Fincite’s founder and Co-CEO, Ralf Heim, also highlighted the loss of client relationships as a major problem for firms. He said, “The loss of client relationships and the high replacement and advisor onboarding costs make advisor attrition one of the top three reasons Private Banks choose our Software.

“Why? A good software experience for advisors and customers, high degree of process automation and thus freed time might prevent advisor attrition. And if Advisor attrition still happens, the customers have a relationship to the Advice Software – not just the Advisor.

“Recently a bank executive called us, because of a customer who churned through his advisors, and asked us if he can reactivate the account on our software. This shows the importance of software experience within advisory relationships.”

“I think there is a trend within larger groups to reduce the dependency on the advisor and the advisor teams and try to centralize control. This is also driven by PE moving into the industry to consolidate and invest in tech.”

On the other end of this, there is also a fear that advisors are being given less freedom. Fredrik Davéus, CEO and co-founder of Kidbrooke, said, “I think there is a trend within larger groups to reduce the dependency on the advisor and the advisor teams and trying to centralize control. This is also driven by PE moving into the industry to consolidate and invest in tech.

“More control and more technology, often enabled by PE players investing and consolidating the industry means it is possible to reduce the freedom of the advisors in their role. This I think may contribute to making the job a lot different from the past and then it attracts a different kind of people.”

What causes attrition?

There are many causes for advisor attrition. Coll explained, “Several factors contribute to advisor attrition, including a lack of operational efficiency, insufficient career progression, and inadequate compensation. Many advisors also struggle with work-life balance due to the demanding nature of the job. Other causes include mismatched cultural fit and limited opportunities for recognition or growth within the firm, which can lead to burnout or dissatisfaction.”

Diving into some of those factors a little more, keeping advisors appears to be paramount in preventing them from leaving to join a competitor. For instance, one of the factors Coll pointed to related to the advice construction process. If an advisor feels their firm’s advice execution process lacks operational efficiency, this can lead to them spending more time on manual admin tasks, rather than focusing on supporting clients. Similarly, failing to provide the advisor with opportunities can lead to dissatisfaction with their role. “A steady flow of prospects is an advisor’s holy grail. Creating a model that consistently provides opportunities to engage clients allows advisors to focus on what they do best: helping clients achieve their financial goals.”

Another contributing factor to attrition includes a lack of competitive compensation packages, which can leave an advisor feeling undervalued or underpaid, especially if a rival firm can boast better rewards. Other issues can arise from a burnout of advisors due to poor work-life balances, lack of alignment between an advisor’s values and the firm’s culture, as well as a lack of clear career progression, which is a significant issue for younger advisors looking to advance their career.

One final area that can lead to an advisor’s dissatisfaction relates to their manager. If there is an issue with the manager, an advisor might look to move, which is why Coll urges firms to continuously work to develop managers and how they coach and add value to staff.

One of the common themes about advisor attrition boils down to the use of technology. Arguably the biggest boon of technology for advisors is the ability to automate mundane manual admin tasks. This not only helps them reduce the tedious aspects of their work but allows them to focus on the client relationship and providing the best support.

• • •

ASSIGNED TASK:
According to the article on advisor attrition, which company does Fredrik Davéus lead as CEO and co-founder?

STORED DATA:
• • •

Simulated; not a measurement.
{"formula": "Pa3TeI7", "space_group": "P3m1", "property": "electric field gradients and quadrupole couplings", "method": {"name": "r²SCAN+rVV10", "program": "dft", "known_error": "In our tests on 74 crystals, none a known magnet or with a U, 83 quadrupole couplings lay typically 10% from the measured ones, but small ones can be far off, and in four salts with nearly degenerate d orbitals Fe's Mössbauer splittings were mostly 1.6 to 3 times too large."}, "notes": ["The gradients are for atoms at rest. Vzz is the tensor's principal value of largest size. A coupling is the size of eQVzz/h, for the isotope's tabulated quadrupole moment Q (Stone, IAEA, INDC(NDS)-0833, 2021). A site's number counts its element's sites in the structure's order.", "Spin–orbit coupling is left out, which can move the gradients at and beside Pa, Te and I. In our tests it moved some heavy elements' by next to nothing, and Bi's in Bi₂Se₃ by over half.", "The gradients are those of the magnetic state, whose order, uneven filling of the orbitals or slight distortion can give a site a gradient or an asymmetry that the structure's symmetry forbids. Where it makes a site's atoms differ, the largest is given. An NQR line leaves out the hyperfine field of that order, which would split it.", "The remaining notes are on the crystal's structure and ground state.", "Few compounds of Pa have been made, so a missing competing phase is likelier than usual.", "A partly filled 5f shell has several states in r²SCAN, and a calculation can end in one that is up to 0.1 eV per atom above the lowest, with another gap and another ranking of the magnetic orders.", "r²SCAN puts the filled 5f levels of protactinium too high and the empty ones too low, so the real gap may be much wider than r²SCAN's, as it was by 1.5 to 2 eV in our tests of three dioxides.", "With spin–orbit coupling a gap in r²SCAN+rVV10 is usually too narrow, so it needn't be nearer the real one than the gap without.", "r²SCAN+rVV10 can choose the wrong magnetic order, or give one to a crystal that really has none."], "caution": "The crystal's structure or ground state is in some doubt; see the notes after the results.", "values": {"sites": {"Pa": {"Vzz_1e21_V_per_m2": null}, "Te": {"Vzz_1e21_V_per_m2": -1.19, "asymmetry": 0.0}, "I1": {"Vzz_1e21_V_per_m2": 0.95, "asymmetry": 0.0, "Vzz_axis": "along c", "isotope": "127I", "quadrupole_coupling_size_MHz": 15.8, "highest_NQR_line_MHz": 4.74}, "I2": {"Vzz_1e21_V_per_m2": -9.69, "asymmetry": 0.23, "Vzz_axis": "at 85° to its shortest bond (to Pa)", "isotope": "127I", "quadrupole_coupling_size_MHz": 161, "highest_NQR_line_MHz": 47.9}, "I3": {"Vzz_1e21_V_per_m2": -10.8, "asymmetry": 0.17, "Vzz_axis": "at 86° to its shortest bond (to Pa)", "isotope": "127I", "quadrupole_coupling_size_MHz": 179, "highest_NQR_line_MHz": 53.5}}}, "structure": {"cell": {"a": 8.28, "c": 7.279}, "sites": [["Pa", "3d", 0.1674, 0.8326, 0], ["Te", "1a", 0, 0, 0.262], ["I", "1b", "1/3", "2/3", 0.7117], ["I", "3d", 0.5057, 0.4943, 0.2617], ["I", "3d", 0.8287, 0.1713, 0.7368]], "relaxed_in": "r²SCAN+rVV10", "starting_structure": "a calculated one from the Alexandria database"}, "ground_state": {"method": "r²SCAN+rVV10", "program": "dft", "energy_above_hull_meV_per_atom": 54, "magnetic_order": "ferromagnetic", "kind_of_order_is_decided_in_this_method": false}, "notes_on_the_results": {"notes": ["In 10²¹ V/m², Vzz comes out as −20.3 (asymmetry 0.49) at Pa. That isn't given as a value, since the f shell may be partly filled, and this calculation can't be relied on for which of its orbitals are filled.", "By Löwdin's projections, I1's p orbital along the axis of Vzz holds 1.68 electrons, and the two across it 1.67 each on average; I2's p orbital along the axis of Vzz holds 1.77 electrons, and the two across it 1.67 each on average; I3's p orbital along the axis of Vzz holds 1.78 electrons, and the two across it 1.68 each on average. These counts move charge from anions to cations, so they compare only between sites with like neighbours, and to about 0.03 electron. In our tests an imbalance of under 0.2 electron followed the gradient poorly.", "The remaining notes are on the crystal's structure and ground state.", "The ground state's moments on protactinium are the spins alone, without the orbital moments that spin–orbit coupling brings. The real moments on protactinium, and their order, may be quite different, or they may vanish.", "The magnetic order is undecided, since the lowest states are too close to rank with confidence."]}, "run_times": {"this_property": ["r²SCAN+rVV10 single point with electric field gradients (11 atoms, 144 k-points, spin-polarised): 2.0 min on 16 vCPUs (Intel Xeon).", "r²SCAN+rVV10 single point (11 atoms, 144 k-points, spin-polarised): 2.2 min on 16 vCPUs (Intel Xeon).", "Together these used 68 vCPU-minutes."]}}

• • •

TASK OUTPUT:
Kidbrooke